In the field behind Flores’ school, neighbors gathered for a prayer circle Saturday morning, a show of faith and unity and a struggle to understand a tragedy that’s still painful beyond words.

“We don’t want the things that happened last year to happen again,” said one of the men taking part in the circle.

Starting Monday, the Northside community will take new steps to protect their kids heading back to school.

“There was just something that had to be done,” said Stella Mireles Walters, who grew up in the neighborhood. That something, for Walters, was organizing the Safe Walk Home Northside campaign.

“During the time students are going to school and coming back, we will get outside of our homes, stand in the yard, sit on our porches, and watch them,” said Walters.

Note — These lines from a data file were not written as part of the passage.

Nb -1.774 11.306 15.664
Sb 2.561 4.581 16.102
Sb -0.469 6.724 16.102
Sb 7.106 7.795 16.102
Sb -3.499 8.866 16.102
Sb 4.076 9.938 16.102
Sb 1.046 12.08 16.102
Sb 0.824 2.125 17.862
Sb -2.206 4.267 17.862
Sb 5.369 5.338 17.862
Sb -5.236 6.41 17.862
Sb 2.339 7.481 17.862
Sb -0.691 9.623 17.862
Nb 3.693 2.971 18.188
Nb 0.663 5.114 18.188
Nb 8.238 6.185 18.188
Nb -2.367 7.256 18.188
Nb 5.208 8.328 18.188
Nb 2.178 10.47 18.188
Sb 1.945 3.71 20.192
Sb -1.085 5.852 20.192
Sb 6.49 6.924 20.192
Sb -4.115 7.995 20.192
Sb 3.46 9.066 20.192
Sb 0.43 11.209 20.192

The interface (40 Bi, 24 Nb, 40 Ni, 48 Sb and 40 Y atoms), relaxed in r2SCAN+rVV10:
192
Lattice="9.0898 6.4275 0 -9.0898 6.4275 0 0 0 50.4" pbc="T T F"
Bi -6.817 6.468 7.671
Bi -2.272 6.468 7.671
Bi 2.272 6.467 7.671
Bi 6.817 6.468 7.671
Y -2.275 3.206 7.842
Y 2.27 3.206 7.842
Y -2.275 9.633 7.842
Y 2.27 9.633 7.842
Ni -0.004 1.529 7.996
Ni -4.548 7.956 7.996
Ni -0.004 7.956 7.996
Ni 4.541 7.956 7.996
Ni -6.818 4.821 10.048
Ni -2.273 4.821 10.048
Ni 2.272 4.821 10.048
Ni 6.816 4.821 10.048
Bi -4.548 3.231 10.079
Bi -0.003 3.231 10.079
Bi 4.542 3.231 10.079
Y -4.546 6.426 10.058
Y -0.001 6.426 10.058
Y 4.544 6.426 10.058
Y 9.089 6.426 10.058
Bi -0.003 9.659 10.079
Ni 0 1.607 12.356
Y -2.273 3.214 12.356
Y 2.273 3.214 12.356
Bi -6.817 6.428 12.356
Bi -2.272 6.427 12.356
Bi 2.272 6.427 12.356
Bi 6.817 6.428 12.356
Ni -4.545 8.034 12.356
Ni 0 8.034 12.356
Ni 4.545 8.034 12.356
Y -2.273 9.641 12.356
Y 2.272 9.641 12.356
Y 0 0 14.628
Bi -4.545 3.214 14.628
Bi 0 3.214 14.628
Bi 4.545 3.214 14.628
Ni -6.817 4.821 14.628
Ni -2.272 4.821 14.628
Ni 2.272 4.821 14.628
Ni 6.817 4.821 14.628
Y -4.545 6.428 14.628
Y 0 6.427 14.628
Y 4.545 6.428 14.628
Bi 0 9.641 14.628
Ni 0 1.607 16.901
Y -2.273 3.214 16.901
Y 2.273 3.214 16.901
Bi -6.817 6.428 16.901
Bi -2.272 6.427 16.901
Bi 2.272 6.427 16.901
Bi 6.817 6.428 16.901
Ni -4.545 8.034 16.901
Ni 0 8.034 16.901
Ni 4.545 8.034 16.901
Y -2.273 9.641 16.901
Y 2.272 9.641 16.901
Y 0 0 19.173
Bi -4.545 3.214 19.173
Bi 0 3.214 19.173
Bi 4.545 3.214 19.173
Ni -6.817 4.821 19.173
Ni -2.272 4.821 19.173
Ni 2.272 4.821 19.173
Ni 6.817 4.821 19.173
Y -4.545 6.428 19.173
Y 0 6.427 19.173
Y 4.545 6.428 19.173
Bi 0 9.641 19.173
Ni 0 1.607 21.446
Y -2.273 3.214 21.446
Y 2.273 3.214 21.446
Bi -6.817 6.428 21.446
Bi -2.272 6.427 21.446
Bi 2.272 6.427 21.446
Bi 6.817 6.428 21.446
Ni -4.545 8.034 21.446
Ni 0 8.034 21.446
Ni 4.545 8.034 21.446
Y -2.273 9.641 21.446
Y 2.272 9.641 21.446
Bi -4.533 3.215 23.718
Bi -0.005 3.213 23.708
Ni -6.814 4.834 23.698
Ni -2.28 4.82 23.719
Ni 2.284 4.818 23.701
Ni 6.822 4.838 23.702
Y -9.079 6.428 23.739
Y -4.55 6.432 23.734
Y -0.007 6.407 23.719
Y 4.555 6.43 23.721
Bi -4.534 9.641 23.717
Bi 0 9.639 23.664
Y 2.269 3.173 25.94
Ni 0.007 8.007 25.907
Y -2.204 9.641 25.938
Y 2.228 9.624 25.907
Ni -0.006 1.587 25.98
Y -2.243 3.236 26.004
Bi -6.796 6.426 26.049
Bi -2.333 6.441 26.039
Bi 2.317 6.413 25.985
Bi 6.808 6.439 26.024
Ni -4.539 8.034 26.049
Ni 4.557 8.028 26.019
Bi 4.642 3.332 28.132
Bi -4.619 3.399 28.058
Ni 2.34 4.779 28.114
Ni -6.847 4.84 28.213
Y -0.011 6.465 28.179
Bi 0.043 9.627 28.154
Bi 0.004 3.315 28.26
Ni -2.334 4.888 28.301
Y 9.031 6.429 28.305
Ni -2.206 11.214 28.267
Y 4.589 6.478 28.385
Y -4.62 6.554 28.577
Sb 2.39 4.705 30.547
Sb -7.34 5.425 30.625
Sb -2.711 8.389 30.649
Sb 7.317 7.483 30.685
Sb 4.934 9.26 30.9
Sb -2.754 5.351 30.959
Sb 0.117 6.543 31.124
Sb -1.381 10.936 31.066
Sb -5.871 7.83 31.167
Sb 1.795 8.803 31.252
Sb -0.053 3.159 31.519
Sb 4.573 6.343 31.487
Nb 2.181 3.084 33.139
Nb -3.812 7.287 33.082
Nb 0.693 10.572 33.108
Nb 6.748 6.203 33.228
Nb -0.896 5.149 33.279
Nb 3.71 8.356 33.292
Sb 5.014 3.756 33.744
Sb -5.584 4.851 33.729
Sb 0.452 0.58 33.763
Sb -2.586 2.683 33.824
Sb 1.97 5.936 33.842
Sb -1.074 8.109 33.788
Sb -5.755 7.82 35.305
Sb -1.215 11.019 35.349
Sb 0.291 3.524 35.398
Sb -2.79 5.69 35.365
Sb 4.833 6.711 35.419
Sb 1.769 8.922 35.367
Nb -1.468 1.064 35.938
Nb -4.498 3.207 35.938
Nb 3.077 4.278 35.938
Nb -7.528 5.349 35.938
Nb 0.047 6.42 35.938
Nb -2.983 8.563 35.938
Sb 0.57 0.748 37.903
Sb -2.46 2.89 37.903
Sb 5.114 3.961 37.903
Sb -5.49 5.033 37.903
Sb 2.084 6.104 37.903
Sb -0.945 8.246 37.903
Sb 2.196 2.991 38.397
Sb -0.834 5.134 38.397
Sb 6.741 6.205 38.397
Sb -3.864 7.277 38.397
Sb 3.711 8.348 38.397
Sb 0.681 10.49 38.397
Nb 1.208 4.82 40.41
Nb -1.823 6.962 40.41
Nb 5.752 8.034 40.41
Nb -4.852 9.105 40.41
Nb 2.723 10.176 40.41
Nb -0.308 12.319 40.41
Sb -0.496 2.409 40.849
Sb -3.526 4.551 40.849
Sb 4.049 5.622 40.849
Sb -6.555 6.693 40.849
Sb 1.019 7.765 40.849
Sb -2.011 9.907 40.849
Sb 2.288 3.139 42.721
Sb -0.742 5.281 42.721
Sb 6.833 6.352 42.721
Sb -3.772 7.424 42.721
Sb 3.803 8.495 42.721
Sb 0.773 10.637 42.721
Nb 0.527 0.641 42.756
Nb -2.503 2.784 42.756
Nb 5.072 3.855 42.756
Nb -5.533 4.926 42.756
Nb 2.042 5.998 42.756
Nb -0.988 8.14 42.756

The strained slab of C2/m NbSb2(001) alone (24 Nb and 48 Sb atoms), relaxed in r2SCAN+rVV10:
72
Lattice="9.0898 6.4275 0 -9.0898 6.4275 0 0 0 25.6" pbc="T T F"
Sb 2.849 3.929 6.725
Sb -0.182 6.071 6.725
Sb 7.394 7.142 6.726
Sb -3.21 8.213 6.726
Sb 4.365 9.284 6.726
Sb 1.333 11.428 6.725
Sb 1.625 8.625 7.45
Sb 0.109 3.268 7.451
Sb -2.921 5.41 7.453
Sb 4.654 6.481 7.452
Sb -5.951 7.553 7.451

Walters says nearly 100 community members have signed up and are being trained by the city on how to ID a suspect and render first aid.

Michael Harrison, Principal at Marshall Middle School, says his school is partnering with the campaign and introduced it during orientation in the last week.

“We’ve had several parents volunteer and sign up,” said Harrison. Harrison and several neighbors praised the city for their help over the summer.

“We had a patrol unit in the summer basically walking the streets, and more police presence in the community has made a big difference,” he said.

“I think it’ll be a safer school year for the kids,” agreed Sal Basaldua, a father of two boys.

Students say they’re grateful there’s more awareness of the issues facing the neighborhood.

“It makes me feel better knowing that people know the situation,” said Jason Mata, an 11-year-old student.

Organizers are hoping to have enough volunteers to keep the Safe Walk Home Northside program going the entire school year.